WORK TO COMPLETE —
From the mailing list thread about heavy writes freezing a system, list every kind of data that Rainer Heilke says will be put on LUNs.

EXCERPTED PASSAGE —
----
Re: [zfs-discuss] Re: Heavy writes freezing system

2007-01-18 Thread Roch - PAE

Jason J. W. Williams writes:
  Hi Anantha,
  
  I was curious why segregating at the FS level would provide adequate
  I/O isolation? Since all FS are on the same pool, I assumed flogging a
  FS would flog the pool and negatively affect all the other FS on that
  pool?
  
  Best Regards,
  Jason
  

Good point, If the problem is

6413510 zfs: writing to ZFS filesystem slows down fsync() on other files

Then the seggegration to 2 filesystem on the same pool will
help.

But if the problem is more like

6429205 each zpool needs to monitor its throughput and throttle heavy 
writers

then it 2 FS won't help. 2 pools probably would though.

-r


___
zfs-discuss mailing list
zfs-discuss@opensolaris.org
http://mail.opensolaris.org/mailman/listinfo/zfs-discuss


[zfs-discuss] Re: Heavy writes freezing system

2007-01-18 Thread Rainer Heilke
 Bag-o-tricks-r-us, I suggest the following in such a case:
 
 - Two ZFS pools
   - One for production
 - One for Education

The DBA's are very resistant to splitting our whole environments. There are 
nine on the test/devl server! So, we're going to put the DB files and redo logs 
on separate (UFS with directio) LUN's. Binaries and backups will go onto two 
separate ZFS LUN's. With production, they can do their cloning at night to 
minimize impact. Not sure what they'll do on test/devl. The two ZFS file 
systems will probably also be separate zpools (political as well as juggling 
Hitachi disk space reasons).
----
DATA EXCERPTS —
Relaxed structures from a DFT study of interstitial C near the interface of SiO2 on the polar faces of 4H-SiC

They can include metastable forms and reference structures, such as a clean host or a free molecule. Learned potentials proposed many of the starting structures, and made any amorphous part.

A periodic cell (C183H16O126Si240), relaxed in HSE06:
565
Lattice="10.6704 11.089 0 -11.524 11.089 0 -0.8096 0.6209 25.9901" pbc="T T T"
C 4.067 4.632 0.509
C 3.639 15.719 0.514
C -7.926 7.623 0.636
C 3.171 7.623 0.645
C -6.573 12.717 0.644
C 0.972 5.295 0.738
C -4.939 6.861 0.714
C 6.16 6.866 0.719
C -2.822 9.035 0.705
C 8.285 9.028 0.733
C -3.556 12.137 0.744
C 4.517 12.717 0.659
C 0.546 16.388 0.733
C 1.892 2.379 0.769
C -1.081 3.048 0.806
C -1.91 6.066 0.813
C 0.186 8.289 0.816
C -5.784 9.815 0.78
C 5.308 9.814 0.796
C -8.771 10.563 0.765
C 2.323 10.559 0.772
C -0.667 11.204 0.778
C 10.431 11.201 0.784
C 7.538 12.135 0.753
C 1.465 13.469 0.773
C -1.506 14.14 0.8
C -4.488 14.981 0.791
C 6.607 14.977 0.798
C -2.335 17.157 0.814
C -0.239 19.379 0.818
Si 2.754 5.848 1.181
Si -7.888 13.982 1.232
Si 3.206 13.983 1.243
Si 2.328 16.939 1.179
Si -6.218 8.086 1.338
Si 4.877 8.086 1.348
Si -4.06 10.328 1.279
Si 7.036 10.325 1.286
Si -5.785 16.22 1.305
Si 5.312 16.217 1.307
Si 0.61 3.575 1.4
Si -2.358 4.319 1.405
Si -0.224 6.583 1.447
Si -3.241 7.323 1.353
Si 1.897 8.818 1.358
Si -1.113 9.501 1.385
Si -7.055 11.043 1.364
Si 4.038 11.041 1.377
Si 1.037 11.75 1.393
Si -10.058 11.75 1.392
Si -4.922 13.266 1.363
Si 6.172 13.263 1.373
Si 0.184 14.667 1.396
Si -2.784 15.41 1.399
Si -0.649 17.674 1.446
Si -3.666 18.409 1.367
Si 1.473 19.909 1.351
Si -1.535 20.589 1.399
Si -1.887 12.454 1.508
Si 9.209 12.452 1.515
C 2.748 5.843 3.132
C 2.322 16.932 3.129
C -3.223 7.321 3.236
C -6.222 8.074 3.219
C 4.873 8.075 3.229
C 1.903 8.806 3.244
C -4.065 10.314 3.194
C 7.03 10.314 3.204
C -7.062 11.037 3.242
C -4.932 13.243 3.244
C -7.904 13.987 3.161
C 3.193 13.986 3.17
C -5.8 16.204 3.202
C 5.298 16.201 3.205
C -3.651 18.41 3.245
C 1.477 19.897 3.237
C 0.617 3.608 3.275
C -2.364 4.358 3.275
C -0.224 6.572 3.298
C -1.1 9.522 3.265
C 4.032 11.037 3.254
C -10.056 11.758 3.269
C 1.041 11.757 3.271
C -1.923 12.478 3.34
C 9.172 12.477 3.347
C 6.164 13.241 3.254
C 0.191 14.698 3.271
C -2.79 15.449 3.269
C -0.651 17.663 3.297
C -1.525 20.613 3.274
Si 2.34 4.126 3.826
Si 4.443 6.344 3.831
Si -4.508 8.573 3.836
Si 6.586 8.574 3.845
Si -6.219 14.479 3.845
Si 1.913 15.215 3.826
Si 4.018 17.432 3.826
Si 0.208 1.896 3.93
Si -0.655 4.845 3.901
Si -3.663 5.597 3.86
Si 1.494 7.074 3.86
Si -1.519 7.806 3.893
Si -7.493 9.309 3.866
Si 3.602 9.309 3.878
Si 0.615 10.027 3.889
Si -2.374 10.751 3.902
Si 8.72 10.751 3.91
Si -5.356 11.519 3.862
Si 5.739 11.519 3.875
Si -8.34 12.27 3.858
Si 2.755 12.269 3.867
Si -0.218 12.985 3.927
Si -3.228 13.724 3.892
Si 7.867 13.723 3.902
Si 4.878 14.478 3.854
Si -1.081 15.934 3.896
Si -4.091 16.686 3.859
Si 1.068 18.163 3.853
Si -1.946 18.895 3.896
Si 0.19 21.117 3.887
C 2.336 4.131 5.736
C -3.664 5.599 5.75
C 4.442 6.35 5.733
C -4.515 8.567 5.732
C 6.578 8.571 5.743
C -6.221 14.475 5.741
C 1.911 15.217 5.735
C -4.093 16.689 5.746
C 4.019 17.436 5.727
C 1.06 18.166 5.746
C 0.192 1.9 5.801
C -0.663 4.853 5.777
C 1.485 7.079 5.755
C -1.521 7.81 5.774
C -7.497 9.307 5.758
C 3.596 9.309 5.771
C 0.613 10.033 5.782
C -2.381 10.756 5.779
C 8.712 10.758 5.788
C -5.362 11.508 5.75
C 5.731 11.509 5.766
C -8.347 12.266 5.758
C 2.749 12.265 5.768
C -0.232 12.988 5.798
C -3.235 13.724 5.768
C 7.86 13.724 5.779
C 4.877 14.473 5.752
C -1.088 15.942 5.77
C -1.949 18.9 5.774
C 0.187 21.122 5.778
Si 0.632 3.633 6.384
Si -2.379 4.365 6.378
Si 2.753 5.85 6.389
Si -0.225 6.583 6.378
Si -3.242 7.331 6.364
Si -6.221 8.07 6.368
Si 4.872 8.073 6.381
Si 1.898 8.804 6.402
Si -1.095 9.534 6.403
Si -4.091 10.278 6.391
Si 7.002 10.281 6.406
Si -7.068 11.029 6.386
Si 4.025 11.03 6.405
Si -10.049 11.761 6.404
Si 1.047 11.76 6.41
Si -1.953 12.486 6.382
Si 9.142 12.487 6.391
Si -4.949 13.231 6.368
Si 6.147 13.23 6.387
Si -7.92 13.986 6.385
Si 3.177 13.985 6.394
Si 0.207 14.721 6.379
Si -2.806 15.455 6.367
Si -5.806 16.206 6.359
Si 5.293 16.204 6.364
Si 2.329 16.936 6.381
Si -0.651 17.672 6.367
Si -3.671 18.421 6.363
Si 1.474 19.89 6.388
Si -1.523 20.624 6.401
C -3.248 7.338 8.238
C -1.961 12.484 8.249
C -4.96 13.222 8.244
C -2.808 15.456 8.239
C -5.815 16.211 8.239
C 5.286 16.206 8.245
C -0.651 17.68 8.238
C -3.68 18.431 8.235
C 0.632 3.636 8.26
C -2.38 4.363 8.254
C 2.745 5.853 8.287
C -0.224 6.59 8.253
C -6.223 8.068 8.261
C 4.868 8.074 8.278
C -9.201 8.803 8.276
C 1.893 8.807 8.295
C -1.097 9.54 8.285
C -4.097 10.28 8.277
C 6.995 10.287 8.297
C -7.075 11.025 8.279
C 4.015 11.028 8.305
C -10.057 11.765 8.291
C 1.039 11.765 8.299
C 9.135 12.486 8.261
C 6.138 13.22 8.268
C -7.925 13.982 8.281
C 3.173 13.979 8.293
C 0.208 14.724 8.254
C 2.323 16.936 8.275
C -1.527 20.632 8.282
Si -1.947 6.121 8.828
Si -1.499 14.203 8.833
Si -4.549 14.954 8.82
Si 6.55 14.952 8.839
Si -2.376 17.215 8.813
Si -1.07 3.112 8.851
Si 1.04 5.353 8.917
Si -4.946 6.836 8.888
Si -7.92 7.571 8.913
Si 3.171 7.577 8.935
Si 0.185 8.309 8.915
Si -2.812 9.051 8.903
Si -5.802 9.787 8.914
Si 5.288 9.793 8.941
Si -8.777 10.528 8.912
Si 2.312 10.533 8.942
Si -0.677 11.272 8.908
Si -3.67 12.01 8.893
Si 7.433 12.013 8.923
Si -6.656 12.746 8.928
Si -9.628 13.496 8.922
Si 1.468 13.494 8.93
Si -7.506 15.706 8.916
Si 3.592 15.702 8.921
Si 0.614 16.446 8.9
Si -5.377 17.93 8.891
Si -0.242 19.398 8.895
Si -3.244 20.143 8.904
Si -1.104 22.362 8.907
Si 4.439 12.746 8.955
C -1.061 3.1 10.709
C -1.95 6.126 10.674
C -1.494 14.194 10.684
C -4.564 14.944 10.665
C 6.538 14.941 10.688
C -2.38 17.225 10.656
C 1.035 5.349 10.825
C -4.947 6.834 10.783
C -7.92 7.573 10.816
C 3.167 7.583 10.848
C 0.178 8.304 10.807
C -2.814 9.051 10.797
C -5.807 9.785 10.816
C -8.785 10.531 10.798
C 2.294 10.54 10.842
C -11.782 11.284 10.795
C -0.69 11.283 10.796
C -3.679 12.012 10.786
C 7.433 12.019 10.831
C -6.665 12.743 10.85
C -9.635 13.505 10.823
C 1.458 13.506 10.836
C -7.508 15.707 10.819
C 3.592 15.702 10.828
C 0.61 16.449 10.799
C -5.382 17.932 10.786
C -0.25 19.396 10.781
C -3.25 20.145 10.795
C 5.279 9.798 10.852
C 4.43 12.745 10.887
Si -2.383 4.359 11.092
Si -2.814 15.456 11.063
Si -5.344 5.097 11.389
Si -0.275 6.567 11.402
Si -3.231 7.305 11.386
Si -9.217 8.806 11.411
Si -1.098 9.555 11.407
Si -4.097 10.285 11.422
Si 6.998 10.289 11.447
Si -10.068 11.771 11.402
Si 1.005 11.784 11.444
Si -1.981 12.521 11.406
Si -4.94 13.256 11.421
Si 0.153 14.734 11.429
Si -5.773 16.189 11.375
Si -0.702 17.662 11.379
Si -3.662 18.398 11.38
Si -1.529 20.642 11.387
Si -1.527 1.433 11.454
Si 0.586 3.627 11.456
Si 2.745 5.851 11.466
Si -6.212 8.063 11.459
Si 4.877 8.071 11.486
Si 1.869 8.815 11.463
Si -7.09 11.003 11.471
Si 3.986 11.013 11.523
Si 6.159 13.258 11.458
Si -7.941 13.994 11.485
Si 3.148 13.997 11.514
Si 2.319 16.941 11.451
C -2.377 4.34 12.814
C -2.817 15.448 12.782
C -5.73 16.174 13.247
C -5.299 5.082 13.267
C -0.305 6.536 13.3
C -3.213 7.273 13.278
C -1.096 9.573 13.28
C -4.099 10.28 13.306
C 6.994 10.288 13.334
C -10.064 11.772 13.259
C 0.977 11.809 13.326
C -2.016 12.548 13.324
C -4.928 13.268 13.341
C -0.733 17.635 13.274
C -3.646 18.369 13.271
C 1.434 19.892 13.283
C -1.528 20.658 13.253
C -1.533 1.459 13.429
C 0.546 3.629 13.407
C 2.764 5.864 13.375
C -6.194 8.055 13.401
C 4.893 8.064 13.438
C 1.84 8.82 13.355
C -7.09 10.984 13.396
C 6.171 13.269 13.388
C -7.958 14.009 13.437
C 0.107 14.756 13.351
C 2.337 16.958 13.358
C 3.962 11.003 13.469
C 3.121 14.022 13.478
Si -0.923 4.796 13.843
Si -3.478 5.44 13.788
Si -1.52 7.823 13.842
Si -3.201 13.982 13.827
Si -1.364 15.899 13.811
Si -3.913 16.536 13.769
Si -1.947 18.911 13.821
Si -2.762 2.885 13.875
Si -6.558 6.299 13.924
Si 4.543 6.294 13.93
Si 1.392 7.074 13.921
Si -10.497 10.051 13.874
Si -2.399 10.791 13.905
Si 8.709 10.783 13.925
Si -5.363 11.524 13.945
Si -8.376 12.239 13.949
Si -0.334 13.038 13.929
Si -6.191 14.499 13.921
Si 0.97 18.17 13.885
Si 0.208 1.876 13.991
Si 2.237 4.183 14.028
Si -4.45 8.532 13.951
Si 6.649 8.533 13.968
Si -7.557 9.218 14.02
Si 0.577 10.093 13.967
Si 5.713 11.525 13.98
Si 2.652 12.275 14.034
Si 4.897 14.506 13.961
Si 1.782 15.299 14.032
Si 3.524 9.221 14.091
C -2.396 4.411 15.13
C -2.84 15.506 15.092
H 0.805 18.239 15.333
H 1.219 7.109 15.37
O -1.98 19.031 15.45
O 4.831 6.124 15.55
O -1.57 7.949 15.472
O -10.434 10.215 15.518
O -2.393 10.52 15.537
O -0.678 13.163 15.525
O -5.992 14.675 15.547
O -6.301 6.152 15.552
O -4.118 8.565 15.582
O 7.004 8.56 15.594
O -7.784 8.938 15.636
O 0.616 10.302 15.621
O 8.735 10.516 15.554
O -5.415 11.536 15.564
O 5.641 11.514 15.596
O -8.576 12.122 15.58
O 5.075 14.705 15.59
O 0.418 1.653 15.65
O 2.022 4.394 15.655
O 3.291 8.938 15.722
O 2.356 12.256 15.663
O 1.528 15.574 15.658
Si -2.623 9.012 16.114
Si -3.019 20.091 16.113
H -2.413 4.451 16.215
Si -9.997 11.631 16.207
H -2.85 15.532 16.176
Si 1.154 11.56 16.539
Si -6.296 15.947 16.491
Si 4.754 15.988 16.519
C -0.206 12.858 16.802
O 2.538 6.645 17.012
H -0.675 1.737 17.107
Si 2.457 5.043 17.076
Si -8.013 8.243 17.096
Si -5.191 11.837 17.12
Si 1.969 16.225 17.087
O 2.015 17.838 17.079
Si 3.129 8.141 17.15
Si 5.845 11.787 17.157
H 0.237 13.768 17.214
O -3.882 12.777 17.264
O 7.061 12.83 17.319
O -7.584 15.582 17.394
O 3.442 15.65 17.394
O -1.266 12.478 17.646
O -5.178 16.274 17.604
O -4.831 5.218 17.667
O -2.342 8.939 17.681
O -6.489 12.618 17.709
O -2.704 20.017 17.672
O 4.606 8.144 17.792
O -6.547 8.184 17.756
O 6.159 10.347 17.842
O -9.86 11.488 17.806
O 4.513 12.467 17.785
O -4.996 10.399 17.855
O -1.051 1.521 17.97
O 1.683 11.213 18.02
O -8.998 9.093 18.057
O 2.115 8.769 18.248
Si -2.632 13.143 18.224
O 1.562 4.536 18.32
O 1.099 15.674 18.342
Si 8.206 13.227 18.385
O -2.503 14.767 18.389
O -2.356 3.761 18.484
Si 5.682 9.005 18.619
Si -5.502 9.054 18.612
O -2.453 17.508 18.602
O -2.134 6.464 18.719
Si -2.697 7.973 18.925
Si -9.599 10.318 18.925
Si -3.037 19.002 18.878
O -4.308 8.048 19.022
O -4.65 19.061 18.976
Si 1.633 10.035 19.126
Si -6.898 13.3 19.121
Si 4.146 13.219 19.171
Si -5.519 16.08 19.213
Si -5.2 4.948 19.262
O -8.467 13.657 19.263
O 2.603 13.682 19.253
O 5.099 14.475 19.44
Si -2.647 16.076 19.356
Si -2.375 5.043 19.475
O -6.004 14.572 19.467
Si 1.948 3.667 19.645
O -3.036 12.456 19.641
O 0.139 9.922 19.712
Si 1.511 14.785 19.653
H -6.492 17.046 19.714
O -0.331 21.1 19.651
O 7.757 12.55 19.787
H 4.413 16.918 19.75
O -6.229 9.519 19.962
O 5.042 9.505 20
O -4.119 16.175 20.01
O -3.85 5.17 20.128
O -8.56 10.664 20.14
O 0.594 2.963 20.179
O -6.494 12.209 20.227
O 0.177 14.029 20.184
O -2.394 19.588 20.225
O -2.047 8.586 20.258
O 4.448 12.146 20.33
O 2.61 10.301 20.399
O -1.272 4.797 20.624
Si -7.008 10.745 20.637
O -1.597 15.912 20.564
Si 4.165 10.619 20.749
Si -0.975 9.633 20.848
Si -1.407 20.729 20.794
O 2.485 4.627 20.866
O 2.048 15.73 20.879
Si -2.759 12.223 21.215
Si -0.458 3.553 21.272
O 9.229 10.905 21.273
Si 8.283 12.222 21.273
Si -0.871 14.649 21.27
O -1.773 10.943 21.353
O -1.476 2.398 21.722
O -1.946 13.541 21.709
O 1.085 6.66 21.766
O 0.65 17.76 21.769
O -0.236 8.953 22.111
O -4.142 12.02 22.073
O -0.641 20.079 22.064
Si 1.697 5.209 22.165
O -6.541 10.677 22.187
O 6.977 12.033 22.231
Si 1.261 16.314 22.179
O 4.68 10.569 22.275
O 0.46 4.177 22.471
O 0.034 15.267 22.481
Si 0.223 7.576 22.782
Si -0.213 18.7 22.763
Si -5.422 11.544 22.997
Si 5.698 11.523 23.105
O -1.102 6.734 23.219
O -1.538 17.862 23.216
O 2.567 5.465 23.503
O 2.132 16.567 23.516
O 4.797 12.64 23.812
O -6.258 12.67 23.781
O -2.272 4.446 24.13
O 1.169 7.869 24.066
O -2.692 15.552 24.128
O 0.731 18.989 24.05
O -4.87 10.685 24.236
O -7.35 14.79 24.249
O -1.363 2.016 24.342
O -6.007 5.995 24.329
O -7.159 8.182 24.287
O 3.94 8.19 24.296
O -4.424 8.261 24.306
O -8.721 10.108 24.343
O 2.363 10.101 24.345
O -11.079 11.286 24.346
O 0.011 11.275 24.348
O -1.779 13.118 24.332
O 3.728 14.783 24.251
O -6.431 17.095 24.328
O -4.85 19.364 24.306
O -2.353 10.363 24.365
O 6.236 10.712 24.378
O -8.848 12.661 24.366
O 2.223 12.664 24.385
O -2.767 21.434 24.375
Si -1.504 5.852 24.5
Si -1.931 16.965 24.493
Si -7.817 16.258 24.617
Si 3.274 16.254 24.624
Si -7.393 13.283 24.738
Si -5.776 7.518 24.84
Si 5.325 7.527 24.844
Si -8.655 8.557 24.778
Si 2.443 8.553 24.787
Si -3.769 9.685 24.837
Si 3.677 13.282 24.761
Si 7.349 9.673 24.877
Si -9.578 11.33 24.913
Si 1.508 11.322 24.921
Si -1.456 11.633 24.906
Si 9.647 11.625 24.914
Si -2.309 3.113 25.077
Si -2.728 14.212 25.069
O -0.098 5.647 25.321
O -0.526 16.754 25.314
O -2.538 6.754 25.37
O -4.083 13.243 25.36
O 7 13.248 25.369
O -2.967 17.86 25.37
H 0.993 3.009 25.665
H -0.642 8.865 25.712
H -6.622 10.447 25.677
H 4.466 10.445 25.694
H 0.573 14.096 25.669
H -5.269 15.589 25.688
H 5.828 15.581 25.694
H -1.075 19.959 25.714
----
TASK SOLUTION —
- DB files
- Redo logs
- Binaries
- Backups